• **REQUIREMENT**: All that is wanted is a word-for-word copy of the data from its first line to the line containing "the gas-phase silylation", both included.

[Collected data]
--------------------
Simulation summary

gas-phase reaction Si(CH3)3(N(CH3)2) → SiH(CH3)3 + CH3NCH2; RPBE//PBE0-D3(BJ) (remark: not checked against measurements); molar reaction enthalpy at 298 K: 96.0 kJ mol⁻¹
gas-phase reaction HfEt(NMe2)3 → HfH(NMe2)3 + C2H4; ωB97M-V//PBE0-D3(BJ) (remark: not checked against measurements); enthalpy change of the reaction at 298 K: 114.0 kJ mol⁻¹; Gibbs energy change on reaction at 298 K and 1 bar: 72 kJ mol⁻¹; Gibbs energy change on reaction at 500 K and 1 bar: 41 kJ mol⁻¹; Gibbs energy change on reaction at 700 K and 1 bar: 11 kJ mol⁻¹
the gas-phase silylation ScCl3 + SiHCl3 → Sc(SiCl3)Cl2 + HCl; r2SCAN-D4//ωB97X-D3(BJ) (remark: not checked against measurements); ΔH of reaction at 298 K: 148.9 kJ mol⁻¹
gas-phase formation of MoH(O)2Cl and BH2Cl from MoO2Cl2 and BH3 via ligand exchange; PW6B95-D3(BJ)//ωB97X-D3(BJ) (remark: not checked against measurements); ΔH of reaction at 298 K: 28.4 kJ mol⁻¹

crystal, symmetry, functional, resistivity times mean free path along worst axis [×10⁻¹⁶ Ω m²]
Sm2AlGe3, Pnma, r²SCAN, 57.7
Ni5Ga3Si2, Cmcm, r²SCAN, 21.8
CaPdGaGe2, I-4m2, r²SCAN, 22.6
Nb2InC, R-3m, r²SCAN, 14.0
Simulation summary

Within vdW-DF3-opt1, CdPb3SSe2Te (space group Cm, #8) is found to have an average volume per atom of 29.9 A^3/atom.

Hg3MgTe4 (space group P-43m, #215) was studied in PBEsol+D3, where its average volume per atom equals 33.6 A^3/atom.

Within r2SCAN+rVV10+SOC, CaPb4Se5 (space group I4/m) is found to have an average volume per atom of 28.3 A^3/atom.

AsLa2S (space group P4/mmm, #123) was studied in r2SCAN meta-GGA, where its average volume per atom equals 27.7 A^3/atom.

BCTa2 (space group P-6m2, #187) was studied in MACE-MPA-0 (machine-learned potential), where its average volume per atom equals 13.5 A^3/atom.

Within N12, HfO6Sn2 (space group P-31m, #162) (-1.2% uniaxial strain along [0001]) is found to have an average volume per atom of 11.8 A^3/atom.

KLu2FeS6 (space group R-3) was studied in GGA-PBEsol, where its average volume per atom equals 22.9 A^3/atom.

AlGa2InO6 (space group R-3, #148) (+0.75% biaxial strain in the (0001) plane) was studied in GGA-PBEsol, where its average volume per atom equals 10.7 A^3/atom.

Simulation summary

- NbSnS2Se2 (space group P-3m1): rVV10 density of states N(E) averaged over approximately E$_{F}$ ± 0.2 eV 0.412 states/eV per atom, isotropic shear modulus μ (Hill approximation) 24.57 GPa, Young's modulus (Voigt–Reuss–Hill average) 61.50 GPa, elastic modulus C$_{11}$ 120.8 GPa, elastic modulus C$_{12}$ 32.57 GPa, elastic modulus C$_{13}$ 17.41 GPa
- calcium zinc aluminum silicide (CaZn$_{2}$AlSi) (space group Imm2, orthorhombic): r2SCAN-L density of states N(E) averaged over approximately E$_{F}$ ± 0.2 eV 0.201 states/eV per atom
- Mn-Co-Pt-Al compound MnCoPtAl (space group F$\bar{4}$3m, cubic): MS0 density of states N(E) averaged over approximately E$_{F}$ ± 0.2 eV 0.224 states/eV per atom, mean carrier speed at the Fermi energy 7.256 10⁵ m/s, electron spin polarization in an energy window around E$_{F}$ 84.92 %, maximum site-projected spin moment 3.514 μB
- ordered Al$_{0.8}$Ga$_{0.2}$ (space group I4/m, tetragonal), on the lattice of Al4Si: r2SCAN meta-GGA density of states N(E) averaged over approximately E$_{F}$ ± 0.2 eV 0.338 states/eV per atom
- Ag1 Br1 Cl1 (space group P2$_{1}$/m, monoclinic): rVV10+SOC density of states N(E) averaged over approximately E$_{F}$ ± 0.2 eV 0.700 states/eV per atom
- Cd-Cu-Zn compound CdCu$_{2}$Zn$_{4}$ (space group I4/mmm, tetragonal): r2SCAN meta-GGA (remark: doubtful: the k-mesh, or the interpolation on it, may be too coarse) density of states N(E) averaged over approximately E$_{F}$ ± 0.2 eV 0.280 states/eV per atom
- HfIrCuIn (space group F-43m): DFT-LDA density of states N(E) averaged over approximately E$_{F}$ ± 0.2 eV 0.599 states/eV per atom, mean carrier speed at the Fermi energy 4.432 10⁵ m/s
- Ru4GeSi (space group P4/mmm): HSE06 hybrid DFT density of states N(E) averaged over approximately E$_{F}$ ± 0.2 eV 0.907 states/eV per atom
- A15 Zr3Sn (space group Pm-3n): HSE06 hybrid DFT density of states N(E) averaged over approximately E$_{F}$ ± 0.2 eV 1.162 states/eV per atom
- Lu3N2 (space group P-3m1): HSE06 hybrid DFT density of states N(E) averaged over approximately E$_{F}$ ± 0.2 eV 0.246 states/eV per atom
- FeB (space group Cmcm), +2.4% biaxial strain in the (001) plane: HSE06 hybrid DFT (remark: doubtful: the cells may be in different spin or electronic states, so their differences needn't come from the stated change) density of states N(E) averaged over approximately E$_{F}$ ± 0.2 eV 0.206 states/eV per atom, electron spin polarization in an energy window around E$_{F}$ -24.45 %, maximum site-projected spin moment 3.051 μB, strain energy per atom -0.052 meV/atom, mean in-plane stress (negative in compression) 6.039 GPa [experimental value: unstrained FeB (Pnma): ordered moment = 1.1 μB (for Fe, 4 K, magnetisation)]
- hafnium niobium tantalum carbide (HfNbTa$_{2}$C$_{4}$) (space group P2/m, monoclinic): optB86b-vdW density of states N(E) averaged over approximately E$_{F}$ ± 0.2 eV 0.330 states/eV per atom
- Ti-Ta-Cu compound Ti$_{2}$TaCu$_{6}$ (space group P6/mmm, hexagonal): mBEEF density of states N(E) averaged over approximately E$_{F}$ ± 0.2 eV 0.479 states/eV per atom
- Zn2Al (space group Fm-3m): optB88-vdW density of states N(E) averaged over approximately E$_{F}$ ± 0.2 eV 0.343 states/eV per atom, mean carrier speed at the Fermi energy 12.27 10⁵ m/s
- Y-Ti-Cu compound YTiCu (space group P4/nmm, tetragonal), on the lattice of YScCu: DFT (PBEsol) density of states N(E) averaged over approximately E$_{F}$ ± 0.2 eV 1.022 states/eV per atom, electron spin polarization in an energy window around E$_{F}$ 8.47 %, maximum site-projected spin moment 0.191 μB
- Mg-Pt-Ni compound MgPt$_{2}$Ni (space group Cmmm, orthorhombic): r2SCAN+SOC density of states N(E) averaged over approximately E$_{F}$ ± 0.2 eV 0.640 states/eV per atom, maximum site-projected spin moment 0.829 μB, largest orbital moment magnitude on any atom 0.035 μB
At the DFT (PBEsol) level, PdRb$_2$F$_2$Cl$_2$ [Cmmm, No. 65] (remark: doubtful) shows a calculated widest gap near the Fermi level of 1.862 eV.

With HSE06@PBE, we obtain for a sheet of InGaTe2 (two layers, turned 180°, Te over Te) a calculated direct band gap of 1.718 eV.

tetragonal ZrTa4Nb5 (P4/mmm), (101)-oriented surface, TaNb-terminated, with TaNb and ZrNb beneath; r²SCAN; outward relaxation of surface Nb atoms relative to the slab center: -0.18 angstrom; outward relaxation of surface Ta atoms relative to the slab center: -0.30 angstrom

At the HSE level, m-ZrO2 shows an on-site force constant of Zr (softest direction) of 21.7 eV/Å², an on-site force constant of Zr (intermediate direction) of 23.5 eV/Å² and an on-site force constant of Zr (stiffest direction) of 23.9 eV/Å².

At the r²SCAN level, Zr replacing Ga (Zr_Ga) in α-Ga2O3 (R-3c, no. 167) (defect charge of +1) shows an on-site force constant of Zr (softest direction) of 21.9 eV/Å², an on-site force constant of Zr (intermediate direction) of 28.0 eV/Å² and an on-site force constant of Zr (stiffest direction) of 28.0 eV/Å².

According to GGA-PBEsol, Zr replacing Si (Zr_Si) in 4H-SiC (P6_3mc, no. 186) (neutral defect on a quasi-cubic Si site of the 4H lattice) (remark: from a small supercell, whose images affect the defect strongly) has an on-site force constant of Zr (softest direction) of 21.5 eV/Å², an on-site force constant of Zr (intermediate direction) of 26.1 eV/Å² and an on-site force constant of Zr (stiffest direction) of 26.1 eV/Å².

chalcopyrite-type ZnSiP$_{2}$ was studied in DFT (r2SCAN), where its κ$_{L}$ along a at 300 K (BTE, r2SCAN) equals 27.62 W/(m K), its κ$_{lat}$,b (300 K, BTE, r2SCAN) equals 27.62 W/(m K), its lattice contribution to the c-axis thermal conductivity at 300 K from Boltzmann transport theory at the r2SCAN level equals 27.85 W/(m K), its phonon mean free path at which the normalized cumulative κ$_{L}$ reaches 0.5 (BTE with r2SCAN, T = 300 K) equals 515.4 nm, its κ$_{L}$ (avg., isotopically pure, 300 K, r2SCAN-BTE) equals 28.67 W/(m K) and its four-phonon contribution to the total scattering rate of heat-carrying phonons at 300 K (BTE, r2SCAN) equals 6.0 %. Within DFT (r2SCAN), La2MgSnO6 [P21/c] is found to have a κ$_{L}$ along a at 300 K (BTE, r2SCAN) of 4.98 W/(m K), a κ$_{lat}$,b (300 K, BTE, r2SCAN) of 4.21 W/(m K), a lattice contribution to the c-axis thermal conductivity at 300 K from Boltzmann transport theory at the r2SCAN level of 4.92 W/(m K), a phonon mean free path at which the normalized cumulative κ$_{L}$ reaches 0.5 (BTE with r2SCAN, T = 300 K) of 67.0 nm, a κ$_{L}$ (avg., isotopically pure, 300 K, r2SCAN-BTE) of 4.68 W/(m K) and a four-phonon contribution to the total scattering rate of heat-carrying phonons at 300 K (BTE, r2SCAN) of 4.7 %.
DFT results

[r2SCAN+U] Sr₃Cr₂O₈ (C2): total magnetic moment per atom = 0.2 μ_B/atom; vs measured: Sr3Cr2O8 (monoclinic, orbitally ordered, C2/c): saturation moment per atom = 0.1515 μB (single crystal, in a saturating field, 1.5 K, pulsed high-field magnetisation)
[r²SCAN] Na₃Rh₂USe₆ (C2/m): total magnetic moment per atom = 0.0 μ_B/atom
[r²SCAN] NaYbP₂O₇ (P2₁/c): total magnetic moment per atom = 0.1 μ_B/atom
[r2SCAN+U] Na5PuO5 (C2/m): total magnetic moment per atom = 0.0 μ_B/atom
[r2SCAN+U+rVV10] RbK₂Cu₂Cl₇ (I4/mmm): total magnetic moment per atom = 0.0 μ_B/atom
[r²SCAN] Ca₆ZnSi₂ (Immm): total magnetic moment per atom = 0.1 μ_B/atom
[r²SCAN] Ba₅Ca₇ (Pmm2): total magnetic moment per atom = 0.0 μ_B/atom
[r²SCAN] Ti₈IrSn₂ (Immm): total magnetic moment per atom = 0.0 μ_B/atom
[r²SCAN] Y₂Fe₃Al (R3̄m): total magnetic moment per atom = 0.0 μ_B/atom
[r2SCAN+U] Na₈Fe₂O₇ (P2₁/c): total magnetic moment per atom = 0.0 μ_B/atom
[r²SCAN] Ti₅Mn₄Pt (P4/mmm): total magnetic moment per atom = 0.0 μ_B/atom
[r2SCAN+rVV10] Rb₂MnZrSe₄ (Fddd): total magnetic moment per atom = 0.0 μ_B/atom
[r²SCAN] ScTiCo₂ (P4/mmm): total magnetic moment per atom = 0.3 μ_B/atom
[r²SCAN] FeNi (Pmmn): total magnetic moment per atom = 1.8 μ_B/atom; vs measured: Fe0.5Ni0.5 (alloy, Fm-3m): saturation moment per atom = 1.56 μB (single crystal, 300 K, disordered, volume magnetization)
[r2SCAN+U] V₂O₃ (P1): total magnetic moment per atom = 0.0 μ_B/atom
[r²SCAN] Ti₅NbC₄ (C2/m): total magnetic moment per atom = 0.1 μ_B/atom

Simulation summary

crystal  symmetry  case  theory  remark  result
tetragonal Ta<sub>4</sub>N<sub>3</sub>  #139  substitutional Cu impurity at the Ta site, ordered alloy, lowest of the nonequivalent sites, rich conditions capped by the pure elements or the onset of spontaneous vacancies, other compounds excluded  optB86b-vdW on r2SCAN geometries  not checked against measurements  solution energy (Ta-rich, Cu from bulk Cu) 1.56 eV; solution energy (N-rich, Cu from bulk Cu) 0.76 eV
the aqueous cleavage of the Si-O bond of Si(CH3)2F-OSiH3 (a cluster model of a low-k organosilicate) by F⁻  -  3 further explicit waters, etchant at 1 mol/L, associative path  ωB97M-V/C-PCM//B3LYP-D4  this method missed its lab check; the change with temperature is unreliable  log10 of the Eyring rate per bond in s⁻¹ (80 °C, 1 mol/L of etchant) 0.7
reaction H<sub>2</sub>* + F* → HF* + H* on W(110)  -  -  harmonic transition-state theory on r2SCAN+rVV10//rev-vdW-DF2  the same calculation in rev-vdW-DF2 missed its lab check on barriers  log10 of the forward rate constant in s⁻¹ (200 °C, per site at unit coverages) 2.8; log10 of the forward rate constant in s⁻¹ (300 °C, per site at unit coverages) 4.4; log10 of the forward rate constant in s⁻¹ (400 °C, per site at unit coverages) 5.6; log10 of the backward rate constant in s⁻¹ (300 °C, per site at unit coverages) 9.5
NH<sub>2</sub>-terminated α-cristobalite SiO<sub>2</sub>(101) (4.9 NH<sub>2</sub>/nm²)  -  C atom (in C9H24HfN3; bonded to 2 H, N and C; one of 3 alike) of the adsorbed product of the step N-H* + Hf(NEtMe)4 → N-Hf(NEtMe)3* + HNEtMe, adsorbed at an areal density of 0.61/nm²  HSE06 ΔSCF on r2SCAN+rVV10 geometries  not checked against measurements; one of several forms of this termination; the surface is metastable, as it has a lower form; the product may have lower forms  core-level C 1s binding-energy shift (relative to C bonded to 2 H, N and C in gaseous Hf(NEtMe)4) -1.00 eV
CH3C(C)CH3 adsorbed on Ni(111)  -  -  rev-vdW-DF2  this method missed its lab check  formation energy (against CH4(g) and H2(g)) 2.83 eV
Nb on free-standing graphene with an N_4 divacancy (N substituting rim carbons)  -  at the relaxed adatom position  r2SCAN+rVV10  this method missed its lab check  distance from the sheet's mid-plane 0.91 Å
Al(CH3)Br adsorbed on Mo(111)  -  -  rev-vdW-DF2  -  net Bader charge on the adsorbate -0.13 e; work function change on adsorption (one adsorbate per 1.2 nm²) -0.03 eV; highest harmonic wavenumber of the adsorbate 2965 cm-1
cubic ruthenium monoaluminide  #221  ledge along [1-11] on the (110)-oriented surface, non-reconstructed (3 2 -1) vicinal slab, 1 ML step height, 6.1 Å terrace width  DFT (PBEsol)  -  lowering of the step energy by relaxation (per period) 199 meV; number of missing neighbours per period (within 3.09 Å, beyond the terraces') 4; step period 5.16 Å; step height 2.11 Å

Calculated properties

Task: estimate the r2SCAN+U+rVV10 shifted to the HSE06 gap result for FeICl5 in C2/c.
Answer: calculated optical absorption onset relative to E<sub>g</sub> 0.67 eV, photon energy at which the direct absorption coefficient reaches 10 μm⁻¹ 2.02 eV and ideal solar cell efficiency η (thickness L = 0.5 μm, direct absorption) 14.3 %

Task: estimate the r²SCAN result for Ni1 Pt1 in P2/m, #10.
Answer: ρλ along the worst axis 35.8 ×10⁻¹⁶ Ω m²

Task: estimate the r2SCAN+rVV10 shifted to the HSE06 gap result for P1 Sn1 Te3 in Pc, #7.
Answer: calculated optical absorption onset relative to E<sub>g</sub> 0.12 eV, photon energy at which the direct absorption coefficient reaches 10 μm⁻¹ 1.61 eV, direct contribution to the absorption coefficient at 589 nm 29 per μm and ideal solar cell efficiency η (thickness L = 0.5 μm, direct absorption) 28.5 %

Q: What does r2SCAN+rVV10 shifted to the HSE06 gap give for CuC10N2H8I2Cl2 in P-1?
A: The photon energy at which the direct absorption coefficient reaches 1 μm⁻¹ is 3.08 eV, the calculated optical absorption onset relative to E<sub>g</sub> is 0.00 eV, the photon energy at which the direct absorption coefficient reaches 10 μm⁻¹ is 4.85 eV, the direct contribution to the absorption coefficient at 589 nm is 0.00 per μm and the ideal solar cell efficiency η (thickness L = 0.5 μm, direct absorption) is 1.5 %.

Q: What does r²SCAN give for As1 Pd1 Se1 in P2<sub>1</sub>/c, #14?
A: The ω<sub>p</sub> is 3.35 eV, the v<sub>F</sub>,rms is 4.56 ×10⁵ m/s, the electrical resistivity times electron MFP is 21.2 ×10⁻¹⁶ Ω m², the minimum unscreened plasma frequency is 2.89 eV, the max. plasma freq. is 3.84 eV and the resistivity–mean free path product along the best axis is 17.3 ×10⁻¹⁶ Ω m².

Q: What does r²SCAN give for K3AgPu2O9 in P-3m1?
A: The average electron effective mass is 4.50 m_0.

Q: What does r²SCAN give for Cu1 In1 Mg1 Pd1 in F-43m, #216?
A: The average QTAIM atomic volume of Mg is 5.7 Å³, the average QTAIM atomic volume of Pd is 22.9 Å³, the average QTAIM atomic volume of Cu is 17.2 Å³ and the average QTAIM atomic volume of In is 18.9 Å³.

Task: estimate the r²SCAN result for Ag9Ge2O8(NO3) in P1.
Answer: single-crystal elastic constant C24 10.9 GPa, single-crystal elastic constant C25 -1.0 GPa, single-crystal elastic constant C26 -9.7 GPa, single-crystal elastic constant C34 16.3 GPa, single-crystal elastic constant C35 0.0 GPa and single-crystal elastic constant C36 -14.7 GPa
--------------------
• **ANSWER SPACE**:
Simulation summary

gas-phase reaction Si(CH3)3(N(CH3)2) → SiH(CH3)3 + CH3NCH2; RPBE//PBE0-D3(BJ) (remark: not checked against measurements); molar reaction enthalpy at 298 K: 96.0 kJ mol⁻¹
gas-phase reaction HfEt(NMe2)3 → HfH(NMe2)3 + C2H4; ωB97M-V//PBE0-D3(BJ) (remark: not checked against measurements); enthalpy change of the reaction at 298 K: 114.0 kJ mol⁻¹; Gibbs energy change on reaction at 298 K and 1 bar: 72 kJ mol⁻¹; Gibbs energy change on reaction at 500 K and 1 bar: 41 kJ mol⁻¹; Gibbs energy change on reaction at 700 K and 1 bar: 11 kJ mol⁻¹
the gas-phase silylation ScCl3 + SiHCl3 → Sc(SiCl3)Cl2 + HCl; r2SCAN-D4//ωB97X-D3(BJ) (remark: not checked against measurements); ΔH of reaction at 298 K: 148.9 kJ mol⁻¹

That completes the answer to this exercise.